A quarter of girls and a sixth of boys under 16 in Britain could be victims of sexual abuse, an expert has said.
There could be as many as 11 million victims of sexual abuse in the UK - constituting a "national health epidemic," Graham Wilmer, founder of the Lantern Project that supports victims of sexual abuse, said.
He added his estimation was based on "prevalence rates published by the government".
Mr Wilmer, an abuse victim himself, told Sky News: "There are potentially about 11.7 million victims out there at the moment who have not disclosed, and many of those people will start to come forward in very significant numbers."
"You are dealing with a massive, massive problem.
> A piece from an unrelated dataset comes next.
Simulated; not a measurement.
{"material": "amorphous Ho₂O₃ on 4H-SiC", "family": "amorphous insulators on GaN and silicon carbide", "design": {"channel": "4H-SiC", "host": "Ho", "guest": null, "share": 0.5, "nitrogen": 0}, "what": "one periodic stack of partly crystallised Ho₂O₃ and 4H-SiC(0001), with two interfaces", "formula": "Ho36C120H24O66Si120", "method": "Quenched from the melt with the learned potential PET-MAD, and partly relaxed in r²SCAN (our DFT code) with the channel's inner planes held. The barriers use this stack's line-up, HSE06 edges for the channel, and dielectric-dependent PBE0 edges for the vibrating glass. The channel is two mirrored halves, whose backs are capped with hydrogen and face each other across a gap.", "check_against_measurements": {"summary": "Barriers for holes were compared with 18 photoemission values from three groups, mostly of simple oxides on GaN. A change of insulator within one group's values was 0.63 eV off, against 1.03 eV for predicting no change, but among the metal oxides alone it was hardly better than predicting no change. Barriers for electrons failed the same check (1.6 eV off, no better than no change), and oxynitrides, the interface's own dipole and the other properties are unchecked.", "properties": {"barrier for holes": {"bar": "missed, with an error in a change of 0.63 eV, where 0.5 was allowed and predicting no change gives 1.03", "least_change_taken_as_resolved": "0.65 eV"}}, "failed": {"barrier for electrons": "an error in a change of 1.63 eV, against a bar of 0.50 and 1.60 for predicting no change"}}, "known_limit": "Against 12 measured cases on GaN and SiC, ten of this method's conduction edges were within about 0.8 eV, as often high as low. MgO's was about 3 eV too low, and that of an oxide of Al and Ti 1.5 eV too high. So a change in the barrier for electrons between insulators was no better than predicting none. Where our DFT code holds a lanthanide's 4f shell in the core, it uses pslibrary's PAW files with an added f projector. That projector was set by agreement with VASP, so a repeat in VASP isn't wholly independent.", "caveats": ["The learned potential treated Ho as Y. DFT has Ho with its 4f shell in the core, so the edges leave out any 4f levels.", "By our own rule, a cell is partly crystallised if its cations' strongest Bragg peak is over half a perfect crystal's. Glassy ones have 0.15 to 0.4 of it, and some lie between.", "The hybrid's gaps of these glasses can miss those of real films by about 2 eV either way. Silica's is 9.9 eV against a measured 8.9 (Afanas'ev and Stesmans, 2000), and MgO's barriers on GaN are 2.3 eV for holes and 0.1 for electrons, against a measured 1.2 and 2.8 (Supardan and colleagues, 2019)."], "caution": "Some of these results are doubtful; see the notes after them.", "quench_ps": 13.8, "partly_crystallised": true, "strongest_bragg_peak_of_the_cations": 0.689, "barriers_ev": {"electrons": -0.481, "holes": 2.588}, "r2scan_gap_at_one_k_point_ev": 2.086, "largest_force_left_ev_angstrom": 0.306, "structure_from_learned_potential": {"lattice_angstrom": [[9.228, 5.328, 0.0], [-9.228, 5.328, 0.0], [0.0, 0.0, 45.261]], "sites_fractional": [["Si", 0.0014, 0.5021, 0.6055], ["Si", 0.1674, 0.8326, 0.6065], ["Si", 0.9994, 0.9965, 0.6055], ["Si", 0.1713, 0.3393, 0.6041], ["Si", 0.3376, 0.6739, 0.6059], ["Si", 0.3327, 0.166, 0.6035], ["Si", 0.5018, 0.5094, 0.6055], ["Si", 0.6699, 0.841, 0.6075], ["Si", 0.5042, 0.0054, 0.6057], ["Si", 0.6681, 0.3363, 0.6066], ["Si", 0.8337, 0.6656, 0.6061], ["Si", 0.8425, 0.1727, 0.6053], ["C", 0.1679, 0.6683, 0.5918], ["C", 0.3347, 0.9999, 0.5914], ["C", 0.1656, 0.1671, 0.5917], ["C", 0.336, 0.5059, 0.591], ["C", 0.5043, 0.8389, 0.5922], ["C", 0.5012, 0.3374, 0.5923], ["C", 0.6704, 0.6733, 0.5924], ["C", 0.8361, 0.0024, 0.5917], ["C", 0.6716, 0.1714, 0.5923], ["C", 0.8337, 0.5003, 0.5919], ["C", 0.0009, 0.8319, 0.5919], ["C", 0.0047, 0.3385, 0.5909], ["Si", 0.1667, 0.6669, 0.5501], ["Si", 0.3334, 0.9994, 0.5499], ["Si", 0.1659, 0.1664, 0.5497], ["Si", 0.3338, 0.5013, 0.5497], ["Si", 0.501, 0.8343, 0.5503], ["Si", 0.5006, 0.3343, 0.5501], ["Si", 0.6674, 0.6683, 0.5504], ["Si", 0.8334, 0.9999, 0.5501], ["Si", 0.6674, 0.1676, 0.5503], ["Si", 0.8332, 0.4999, 0.5501], ["Si", 1.0, 0.8328, 0.5501], ["Si", 0.0007, 0.3344, 0.5496], ["C", 0.1667, 0.5, 0.5361], ["C", 0.3333, 0.8333, 0.5361], ["C", 0.1667, 1.0, 0.5361], ["C", 0.3333, 0.3333, 0.5361], ["C", 0.5, 0.6667, 0.5361], ["C", 0.5, 0.1667, 0.5361], ["C", 0.6667, 0.5, 0.5361], ["C", 0.8333, 0.8333, 0.5361], ["C", 0.6667, 1.0, 0.5361], ["C", 0.8333, 0.3333, 0.5361], ["C", 0.0, 0.6667, 0.5361], ["C", 0.0, 0.1667, 0.5361], ["Si", 0.1667, 0.5, 0.4942], ["Si", 0.3333, 0.8333, 0.4942], ["Si", 0.1667, 1.0, 0.4942], ["Si", 0.3333, 0.3333, 0.4942], ["Si", 0.5, 0.6667, 0.4942], ["Si", 0.5, 0.1667, 0.4942], ["Si", 0.6667, 0.5, 0.4942], ["Si", 0.8333, 0.8333, 0.4942], ["Si", 0.6667, 1.0, 0.4942], ["Si", 0.8333, 0.3333, 0.4942], ["Si", 0.0, 0.6667, 0.4942], ["Si", 0.0, 0.1667, 0.4942], ["C", 0.1667, 0.6667, 0.4803], ["C", 0.3333, 0.0, 0.4803], ["C", 0.1667, 0.1667, 0.4803], ["C", 0.3333, 0.5, 0.4803], ["C", 0.5, 0.8333, 0.4803], ["C", 0.5, 0.3333, 0.4803], ["C", 0.6667, 0.6667, 0.4803], ["C", 0.8333, 0.0, 0.4803], ["C", 0.6667, 0.1667, 0.4803], ["C", 0.8333, 0.5, 0.4803], ["C", 0.0, 0.8333, 0.4803], ["C", 0.0, 0.3333, 0.4803], ["Si", 0.1667, 0.6667, 0.4386], ["Si", 0.3333, 0.0, 0.4386], ["Si", 0.1667, 0.1667, 0.4386], ["Si", 0.3333, 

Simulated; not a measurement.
{"formula": "Sr3Ga4O9", "space_group": "P-1", "property": "point defect", "of": {"defect": "Sr on Ga's site", "site": ["Ga", "2i", 0.2511, 0.7496, 0.4434]}, "method": {"name": "r²SCAN supercell at one k-point, searched from several starting structures in PBEsol, corrected for its size, and set against HSE06's band edges, with the energies of the states that are stable or nearly so from a larger supercell of 256 atoms", "program": "VASP 6.6.1, with our DFT code for the band edges and the permittivity, and pydefect 0.10.1 for the correction", "known_error": "This sort of defect wasn't checked systematically, but donors' levels deeper than 0.1 eV were 0.4 eV from measured ones on average, and anion vacancies' 0.6 eV; formation energies were 0.5 eV off for Schottky and Frenkel pairs, nearly all in halides, and a like calculation of neutral oxygen vacancies was 0.8 eV off; those tests had no larger supercell."}, "notes": ["The remaining notes are on the crystal's structure and ground state.", "The gap in r²SCAN is typically 20 to 30% too narrow, by our tests."], "caution": "Some of these results are doubtful; see the notes after them.", "structure": {"cell": {"a": 6.752, "b": 8.037, "c": 9.721, "alpha": 85.1, "beta": 72.56, "gamma": 74.36}, "sites": [["Sr", "2i", 0.0587, 0.0521, 0.1889], ["Sr", "2i", 0.1855, 0.5684, 0.177], ["Sr", "2i", 0.3132, 0.2148, 0.4605], ["Ga", "2i", 0.2511, 0.7496, 0.4434], ["Ga", "2i", 0.3355, 0.5515, 0.7336], ["Ga", "2i", 0.3906, 0.1709, 0.8006], ["Ga", "2i", 0.4388, 0.8055, 0.919], ["O", "2i", 0.0195, 0.8168, 0.3761], ["O", "2i", 0.206, 0.3734, 0.7632], ["O", "2i", 0.2171, 0.7409, 0.6383], ["O", "2i", 0.2425, 0.0155, 0.8984], ["O", "2i", 0.292, 0.2423, 0.2027], ["O", "2i", 0.3016, 0.6359, 0.9123], ["O", "2i", 0.377, 0.5223, 0.371], ["O", "2i", 0.4104, 0.801, 0.1143], ["O", "2i", 0.4368, 0.8973, 0.3849]], "relaxed_in": "r²SCAN", "starting_structure": "a calculated one from the Materials Project"}, "values": {"host_band_gap_eV": 4.64, "stable_charges": [2, 1, 0, -1], "transition_levels": [{"charges": "+2/+1", "above_valence_band_eV": 1.02, "below_conduction_band_eV": 3.62}, {"charges": "+1/0", "above_valence_band_eV": 1.27, "below_conduction_band_eV": 3.36}, {"charges": "0/-1", "above_valence_band_eV": 2.02, "below_conduction_band_eV": 2.62}], "formation_energy_with_fermi_level_at_valence_band_top_eV": {"+3": 0.13, "+2": 0.07, "+1": 1.08, "0": 2.36, "-1": 4.38}, "formation_energy_with_fermi_level_in_mid_gap_eV": 2.06, "growth_for_these_energies": {"favours_the_defect": "most", "chemical_potentials_from_elements_at_0_K_eV": {"Sr": -4.87, "Ga": -4.06}, "in_equilibrium_with": ["O₂ gas at 1000 K and 1 bar", "solid Sr₂Ga₂O₅ from the Materials Project"]}, "opposite_growth": {"chemical_potentials_from_elements_at_0_K_eV": {"Sr": -2.69, "Ga": 0.0}, "in_equilibrium_with": ["elemental Ga", "solid SrGa₂O₄ from the Materials Project"], "adds_to_formation_energy_eV": 1.88}, "unpaired_electrons": {"+2": 1, "+1": 0, "0": 1, "-1": 0}, "capture_of_a_carrier": {"charge_before": 0, "captures": "electron", "zero_phonon_line_eV": 2.62, "relaxation_energy_eV": 1.27, "mean_phonon_energy_meV": 46, "huang_rhys_factor": 27.3, "classical_barrier_to_nonradiative_capture_eV": 0.36, "emission_peak_if_radiative_eV": 1.35, "emission_width_at_300_K_eV": 0.67}}, "ground_state": {"method": "r²SCAN", "program": "our DFT code", "energy_above_hull_meV_per_atom": 0, "magnetic_order": "none"}, "notes_on_the_results": {"notes": ["Charges from +3 to −1 were calculated, in a supercell of 96 atoms whose images lie 11.8 Å apart. There, at one mean-value k-point, away from Γ, VASP relaxed 113 defect structures with PBEsol, and then, with r²SCAN, the best at each charge that the defect held. A relaxation stops, often at its first step in the second functional, once it is predicted to gain under 4 meV more in the first or 8 meV in the second, and that gain is counted. One that runs out of steps may have up to 50 meV left. The size correction (after Kumagai and Oba) uses a static permittivity of 8.3 to 10.1 by axis. Each of three sites of Ga had its own search through the charges. The numbers here are for the site Ga1, on which the defect costs least in r²SCAN, to within 0.05 eV, at a charge of 0. Of the four sites that Ga has, only three were calculated.", "Aligned by the mean electrostatic potential, HSE06's valence-band top lies 0.77 eV below r²SCAN's, and its conduction-band bottom 0.33 eV above r²SCAN's, whose gap is 3.53 eV with the supercell's settings. Unless it is said below, a deep level stays put while those edges move, so its depth changes by that edge's shift.", "With r²SCAN, VASP also relaxed the states that are stable or nearly so in a larger supercell, of 256 atoms whose images lie 15.7 Å apart, and corrected them likewise. That changed their energies by +0.19 eV at +3, +0.17 eV at +2, +0.19 eV at +1, +0.01 eV at 0 and −0.02 eV at −1. The results include those changes, while the structures, the relaxation that follows a capture and any other state's energy are the first cell's. Counting from the valence-band top, the first cell alone gave (+2/+1) at 0.99 eV; (+1/0) at 1.46 eV; (0/−1) at 2.04 eV. A still larger cell might move (+1/0) by up to as much again, either way.", "At a charge of −1, it has 4 O at 2.31 to 2.42 Å, where Ga had 4 O at 1.81 to 1.89 Å, and lies 0.4 Å off the site. At a charge of 0, with one unpaired electron and 74% of the atoms' spin on one O, it has 5 O at 2.27 to 2.69 Å, where Ga had 4 O at 1.81 to 1.89 Å, and lies 0.5 Å off the site, and 2 O atoms have moved 0.6 to 0.8 Å off their sites. At a charge of +1, it has 6 O at 2.35 to 2.72 Å, where Ga had 4 O at 1.81 to 1.89 Å, and lies 0.7 Å off the site, and one O atom has moved 2.6 Å off its site, and two O have formed a bond of 1.49 Å. At a charge of +2, with one unpaired electron and 86% of the atoms' spin on two O, it has 6 O at 2.31 to 2.61 Å, where Ga had 4 O at 1.81 to 1.89 Å, and lies 0.8 Å off the site, and one O atom has moved 2.6 Å off its site, and two O have formed a bond of 1.35 Å.", "At a charge of +3 it or the atoms near it can rearrange, but the best such structure that was found misses being stable by 0.06 eV where it comes nearest: it has 5 O at 2.33 to 2.62 Å, where Ga had 4 O at 1.81 to 1.89 Å (of which 1 O is now 3.07 Å away), and lies 1.4 Å off the site, and 2 O atoms have moved 2.0 to 2.6 Å off their sites, and two O have formed a bond of 1.40 Å.", "At a charge of 0 the defect can capture an electron from the conduction-band bottom, which frees 2.62 eV. The atoms then move, by 4.8 amu^½ Å in mass-weighted distance, and give 1.27 eV to phonons, so the emission peaks at 1.35 eV. Of that relaxation, 0.35 eV is the correction for the cell's size, mostly for the ions' polarisation beyond it. The motion and its forces are only those within the cell. By the forces that set off that motion, the phonons' mean energy is 46 meV, and so the Huang–Rhys factor is 27. That makes the band 0.57 eV wide at half its height in the cold, and 0.67 eV at 300 K. The two states' parabolas cross 0.36 eV up, which is the classical barrier to capture without light. Any error in HSE06's gap passes into these energies. Stiff modes rule the phonons' mean energy, so the Huang–Rhys factor is a lower bound. In our tests in GaN, this method's emission peaks were 0.15 to 0.9 eV too low.", "At a charge of +3 and +1 at least one starting structure didn't settle, or rearranged the whole cell, and is left out.", "The levels on the other sites are only for information, and are from r²SCAN's energies in the first supercell, counted from HSE06's valence-band top. On Ga3 it costs 0.41 eV less in mid-gap, and has (+2/+1) at 0.10 eV; (+1/0) at 1.12 eV; (0/−1) at 1.29 eV. On Ga2 it costs as much in mid-gap, and has (+3/+2) at 0.35 eV; (+2/0) unsettled at 0.92 eV; (0/−1) at 1.92 eV, though that isn't settled. On Ga2 the levels aren't settled, since at a charge of +1 a run didn't finish or didn't settle. So a lower state on another site may have been missed.", "O₂ is taken as no richer than at 1000 K and 1 bar, and all else is at 0 K. With the Fermi level less than 0.26 eV below the conduction-band bottom its energy is below zero, so it would form until it had pushed the Fermi level back. The supercell's shape and volume were held, and the strain around this Sr reaches its images, so the formation energies may be too high or too low.", "By this method, the last hole at a charge of +2 is bound hardly more deeply, if at all, than one that traps itself in the perfect crystal, which gains 1.07 eV with its self-interaction avoided. So it may belong or pass to the host, and that charge may not be stable. This Sr has no valence electron left to give once the defect's charge is −1, so at +1 the further holes are on the host's atoms. Only the nearest neighbours are listed, so longer bonds may be left out. An element's sites are numbered in the order in which the structure lists them. HSE06 often makes so wide a gap too narrow, by a few tenths of an eV or, in the widest, by over 2 eV, so levels may lie further from one edge or both than is given, and one just inside the true gap may be missed. The edges' error also passes into the formation energies of charged states, and of those with a shallow or localised carrier."]}, "run_times": {"this_property": ["Our DFT code, r²SCAN single point (32 atoms, 24 k-points): 13 s on 4 vCPUs (Intel Xeon 6975P-C).", "Our DFT code, HSE06 single point with band energies (32 atoms, 12 k-points, bands at 7 k-points): 5.2 min on 16 vCPUs (AMD EPYC).", "Our DFT code, r²SCAN single point with band energies (32 atoms, 60 k-points, bands at 4 k-points): 36 s on 4 vCPUs (AMD EPYC 9R45).", "Our DFT code, r²SCAN DFPT Γ-point phonons, permittivity and Born charges with their ground state (32 atoms, 24 k-points, further k-points of its own for the field's response): 2.4 min on 16 vCPUs (AMD EPYC).", "pydefect, finite-size charge corrections, 119 runs: 2 to 4 s each on 4 vCPUs, summing to 4.9 min.", "Its runs, timed or not, include those on the perfect crystal, and any on an element, but not those behind its hull of competing phases."]}}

From what we have seen, if you don't provide the right level of support and intervention to support people when they come forward you see very significant health problems, mental health and physical health, which have a direct cost to us as a society.
"We look upon child abuse and it's impact now as a national health epidemic."
Mr Wilmer was appointed by Theresa May as an independent panel member on the controversial historical sex abuse inquiry, which has already seen the resignation of two chairs and anger from some victims themselves.
According to Sky News, one in six boys under 16 have been sexually abused - for girls the figure is one in four.
Meanwhile, children's charity the NSPCC estimates one in 20 children in the UK have been sexually abused.
Mr Wilmer added: "All of the forces of law, and the forces of support work that are available are all gearing towards saying this number is a big number, whether it is 11.5 million or 11.1 actually isn't really relevant.
"The fact is that it is a massive number and because it is a massive problem we are now focusing on it and we are going to do something about it."
The Government's inquiry has been dogged with problems, mainly around finding a chairman, since it was announced in July.
Mrs May has apologised to victims for failing so far to find a suitable person to fill the role.
Baroness Butler-Sloss stood down as chairwoman in July amid questions over the role played by her late brother, Lord Havers, who was attorney general in the 1980s.
Her replacement Fiona Woolf, the then Lord Mayor of London, resigned in October following a barrage of criticism over her ''establishment links'', most notably in relation to former home secretary Lord Brittan.
And last week a number of alleged victims of child sexual abuse have said they will withdraw from the inquiry into the issue unless the Government makes major changes to it, including extending the period of time it will cover to further back than 1970.